Title
Creating Data-Driven Ontologies: An Agriculture Use Case
Author
de Boer, M.H.T.
Verhoosel, J.P.C.
Publication year
2019
Abstract
The manual creation of an ontology is a tedious task. In the field of ontology learning, Natural Language Processing (NLP) techniques are used to automatically create ontologies. In this paper, we present a methodology using data-driven techniques to create ontologies from unstructured documents in the agriculture domain. We use state-of-the-art NLP techniques based on Stanford OpenIE, Hearst patterns and co-occurrences to create ontologies. We add an NLP-method that uses dependency parsing and transformation rules based on linguistic patterns. In addition, we use keyword-driven techniques from the query expansion field, based on Word2vec, WordNet and ConceptNet,to create ontologies. We add a method that takes the union of the ontologies produced by the keyword-based methods. The semantic quality of the different ontologies is calculated using automatically extracted keywords. We define recall, precision and F1-score based on the concepts and relations in which the keywords are present. The results show that 1) the method based on co-occurrences has the best F1-score with more than 100 keywords; 2) the keyword-based methods have a higher F1-score than the NLP-based methods with less than 100 keywords in the evaluation and; 3) the combined keyword-based method always has a higher F1-score compared to each single method.

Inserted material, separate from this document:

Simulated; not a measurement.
{"formula": "Sc3Pd4Ga", "space_group": "P4/mmm", "property": "relaxed structure and formation energy", "method": {"name": "r²SCAN", "program": "dft", "known_error": "On alloys and other crystals with few anions or none in our tests, it missed measured formation enthalpies by 0.05 eV per atom and volumes by 1.5% on average. Its competing phases and elements may have used any of our builds. Put on one zero, their energies agreed within 0.13 meV per atom in nine of ten, but about one magnetic run in fifty ended in another state."}, "notes": ["A learned potential took the relaxation's first steps, and DFT finished it. No distortion of lower symmetry was looked for, except any that an order of spins or orbitals brings, so the crystal may be unstable against one.", "The hull is built from a list of measured and predicted phases of these elements, in the same method. Most of those were relaxed by a learned potential and then loosely by DFT, which in a few left the potential's cell as it was.", "In our tests the cohesive energies of 22 transition metals missed by 0.4 eV per atom on average, and a compound carries its elements' errors in proportion.", "The states at the Fermi level are averaged over about 0.1 eV.", "A label such as Sc1 counts that element's sites, in the structure's order.", "The formation energy is relative to hcp Sc (ferromagnetic in r²SCAN, unlike the real metal; the moments lower that metal by about 40 meV per Sc atom), fcc Pd (ferromagnetic in r²SCAN, unlike the real metal; the moments lower that metal by about 10 meV per Pd atom) and α-Ga.", "Our list of phases has no other structure of this formula, so none was compared."], "structure": {"cell": {"a": 4.575, "c": 6.47}, "sites": [["Sc", "1a", 0, 0, 0], ["Sc", "1b", 0, 0, 0.5], ["Sc", "1c", 0.5, 0.5, 0], ["Pd", "4i", 0, 0.5, 0.2546], ["Ga", "1d", 0.5, 0.5, 0.5]], "relaxed_in": "r²SCAN", "before_relaxation": {"source": "a calculated one from the Alexandria database", "space_group": "P4/mmm", "cell": {"a": 4.61, "c": 6.503}, "sites": [["Sc", "1a", 0, 0, 0], ["Sc", "1b", 0, 0, 0.5], ["Sc", "1c", 0.5, 0.5, 0], ["Pd", "4i", 0, 0.5, 0.2526], ["Ga", "1d", 0.5, 0.5, 0.5]]}}, "values": {"formation_energy_eV_per_atom": -0.858, "energy_above_hull_meV_per_atom": 50, "cohesive_energy_eV_per_atom": 4.77, "band_gap_eV": 0.0, "states_at_fermi_level_per_eV_per_atom": 0.54, "unenhanced_sommerfeld_coefficient_mJ_per_K2_per_mol_of_atoms": 1.27, "density_g_per_cm3": 7.73, "volume_Å3_per_atom": 16.93, "magnetic_order": "none", "dimensions_of_bonding": 3, "is_polar": false, "nearest_neighbours_Å": {"Pd–Ga": 2.78, "Sc–Pd": 2.78}, "neighbours": {"Sc1": "8 Pd at 2.82 Å and 6 Sc (2 at 3.23 and 4 at 3.24 Å)", "Sc2": "8 Pd at 2.78 Å, 2 Sc at 3.23 Å and 4 Ga at 3.24 Å", "Sc3": "8 Pd at 2.82 Å, 2 Ga at 3.23 Å and 4 Sc at 3.24 Å", "Pd": "6 Sc (2 at 2.78 and 4 at 2.82 Å), 2 Ga at 2.78 Å and 6 Pd (1 at 3.18, 4 at 3.24 and 1 at 3.29 Å)", "Ga": "8 Pd at 2.78 Å and 6 Sc (2 at 3.23 and 4 at 3.24 Å)"}, "lowest_mixture_of_other_formulas": [{"formula": "ScPdGa", "space_group": "Pnma", "share_of_atoms": 0.375, "formation_energy_eV_per_atom": -0.892, "structure_is_from": "the Materials Project"}, {"formula": "Sc3Pd5", "space_group": "Cmcm", "share_of_atoms": 0.333, "formation_energy_eV_per_atom": -0.917, "structure_is_from": "OQMD"}, {"formula": "Sc3Pd4", "space_group": "R-3", "share_of_atoms": 0.292, "formation_energy_eV_per_atom": -0.918, "structure_is_by_analogy": true}], "energy_above_that_mixture_meV_per_atom": 50}, "notes_on_the_results": {"notes": ["No lower state came from starting with parallel or opposed spins."]}, "run_times": {"relaxation_and_ground_state": ["The learned potential PET-MAD, first guess at the structure, which DFT may not use (8 atoms): 14 s on 4 vCPUs (AMD EPYC).", "r²SCAN single point, 9 runs (8 atoms): from 7 s (256 k-points, light settings) to 12 s (256 k-points, spin-polarised, light settings) on 4 vCPUs (AMD EPYC), summing to 94 s.", "r²SCAN single point, 2 runs (16 atoms, 128 k-points, spin-polarised, light settings): 11 to 13 s each on 16 vCPUs (AMD EPYC).", "r²SCAN relaxation (8 atoms, 256 k-points, 5 steps): 18 s on 4 vCPUs (AMD EPYC).", "r²SCAN relaxation (8 atoms, 640 k-points, 6 steps): 13 s on 16 vCPUs (AMD EPYC).", "r²SCAN single point with band energies (8 atoms, 360 k-points, bands at 157 k-points): 21 s on 4 vCPUs (AMD EPYC).", "Together these used 20 vCPU-minutes."]}}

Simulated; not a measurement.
{"formula": "SrCa2Sc6O12", "space_group": "P-3", "property": "relaxed structure and formation energy", "method": {"name": "r²SCAN", "program": "dft", "known_error": "On oxides and halides in our tests, it missed measured formation enthalpies by 0.07 eV per atom and volumes by 1% on average. Its competing phases and elements may have used any of our builds. Put on one zero, their energies agreed within 0.13 meV per atom in nine of ten, but about one magnetic run in fifty ended in another state."}, "notes": ["A learned potential took the relaxation's first steps, and DFT finished it. No distortion of lower symmetry was looked for, except any that an order of spins or orbitals brings, so the crystal may be unstable against one.", "The hull is built from a list of measured and predicted phases of these elements, in the same method. Most of those were relaxed by a learned potential and then loosely by DFT, which in a few left the potential's cell as it was.", "In our tests the cohesive energies of 22 transition metals missed by 0.4 eV per atom on average, and a compound carries its elements' errors in proportion.", "A label such as O1 counts that element's sites, in the structure's order.", "Our list of phases has no other structure of this formula, so none was compared.", "The relaxed crystal is itself among the listed phases, one from the Materials Project.", "The gap in r²SCAN is typically 20 to 30% too narrow, by our tests."], "values": {"formation_energy_eV_per_atom": -3.646, "energy_above_hull_meV_per_atom": 30, "cohesive_energy_eV_per_atom": 6.7, "band_gap_eV": 3.52, "gap_is_direct": true, "least_direct_gap_eV": 3.52, "density_g_per_cm3": 4.11, "volume_Å3_per_atom": 12.11, "magnetic_order": "none", "dimensions_of_bonding": 3, "is_polar": false, "nearest_neighbours_Å": {"Sc–O": 2.09, "Ca–O": 2.36, "Sr–O": 2.64}, "neighbours": {"Sr": "6 O at 2.64 Å [6 more O at 3.47 Å]", "Ca": "9 O (3 at 2.36, 3 at 2.37 and 3 at 3.10 Å)", "Sc": "6 O at 2.09 to 2.20 Å [ScO₆ octahedron, angles 79 to 102°]", "O1": "3 Sc (2 at 2.09 and 1 at 2.11 Å), 1 Sr at 2.64 Å and 1 Ca at 3.10 Å", "O2": "3 Sc (1 at 2.12, 1 at 2.17 and 1 at 2.20 Å) and 2 Ca at 2.36 and 2.37 Å"}, "shortest_distances_of_other_pairs_Å": {"Ca–Sc": 3.12, "Sr–Sr": 3.16, "Ca–Ca": 3.16, "Sc–Sc": 3.16, "Sr–Sc": 3.46}, "lowest_mixture_of_other_formulas": [{"formula": "CaSc2O4", "space_group": "Pnma", "share_of_atoms": 0.667, "formation_energy_eV_per_atom": -3.692, "structure_is_from": "the Materials Project"}, {"formula": "SrSc2O4", "space_group": "Pnma", "share_of_atoms": 0.333, "formation_energy_eV_per_atom": -3.647, "structure_is_from": "the Materials Project"}], "energy_above_that_mixture_meV_per_atom": 30}, "structure": {"cell": {"a": 9.632, "c": 3.164}, "sites": [["Sr", "1a", 0, 0, 0], ["Ca", "2d", "1/3", "2/3", 0.2483], ["Sc", "6g", 0.002, 0.3501, 0.2552], ["O", "6g", 0.1078, 0.8099, 0.2467], ["O", "6g", 0.1275, 0.525, 0.7498]], "relaxed_in": "r²SCAN", "before_relaxation": {"source": "a calculated one from the Materials Project", "space_group": "P-3", "cell": {"a": 9.709, "c": 3.192}, "sites": [["Sr", "1a", 0, 0, 0], ["Ca", "2d", "1/3", "2/3", 0.249], ["Sc", "6g", 0.0018, 0.3502, 0.2552], ["O", "6g", 0.1073, 0.8089, 0.2464], ["O", "6g", 0.1277, 0.5255, 0.7499]]}}, "notes_on_the_results": {"notes": ["Through its 6 O, Sr shares edges with 6 Sc, and corners with 6 Ca and 6 Sc. Through its 9 O, Ca shares faces with 2 Ca and 3 Sc, edges with 6 Sc, and corners with 3 Sr and 6 Sc. Through its 6 O, Sc shares a face with 1 Ca, edges with 1 Sr, 2 Ca and 4 Sc, and corners with 1 Sr, 2 Ca and 4 Sc (Sc–O–Sc 124 to 125°).", "The formation energy is relative to fcc Sr (ferromagnetic in r²SCAN, unlike the real metal; the moments lower that metal by about 8 meV per Sr atom), fcc Ca, hcp Sc (ferromagnetic in r²SCAN, unlike the real metal; the moments lower that metal by about 40 meV per Sc atom) and O₂ molecules.", "No moments survive from a start with parallel spins.", "The band gap is direct, at Γ."]}, "run_times": {"relaxation_and_ground_state": ["The learned potential PET-MAD, first guess at the structure, which DFT may not use (21 atoms): 8 s on 4 vCPUs (AMD EPYC).", "r²SCAN single point (21 atoms, 45 k-points, spin-polarised): 13 s on 4 vCPUs (AMD EPYC).", "r²SCAN single point (21 atoms, 192 k-points): 8 s on 16 vCPUs (AMD EPYC).", "r²SCAN relaxation (21 atoms, 45 k-points, 4 steps): 11 s on 16 vCPUs (AMD EPYC).", "r²SCAN single point with band energies (21 atoms, 45 k-points, bands at 58 k-points): 14 s on 16 vCPUs (AMD EPYC).", "r²SCAN single point with band energies (21 atoms, 45 k-points, bands at 10 k-points): 10 s on 4 vCPUs (AMD EPYC).", "Together these used 11 vCPU-minutes."]}}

In our future work, we will focus on improving the dependency parsing algorithm, improving combining different ontologies, and improving our quality evaluation methodology.
Subject
Informatics
Knowledge engineering
Machine learning
Agriculture
To reference this document use:
http://resolver.tudelft.nl/uuid:8fe50c6c-107a-48e8-b33f-982f1a5599f7
TNO identifier
866356
Source
ALLDATA 2019: the Fifth International Conference on Big Data, Small Data, Linked Data and Open Data, Valencia, Spain 24-28 march 2019, 52-57
Document type
conference paper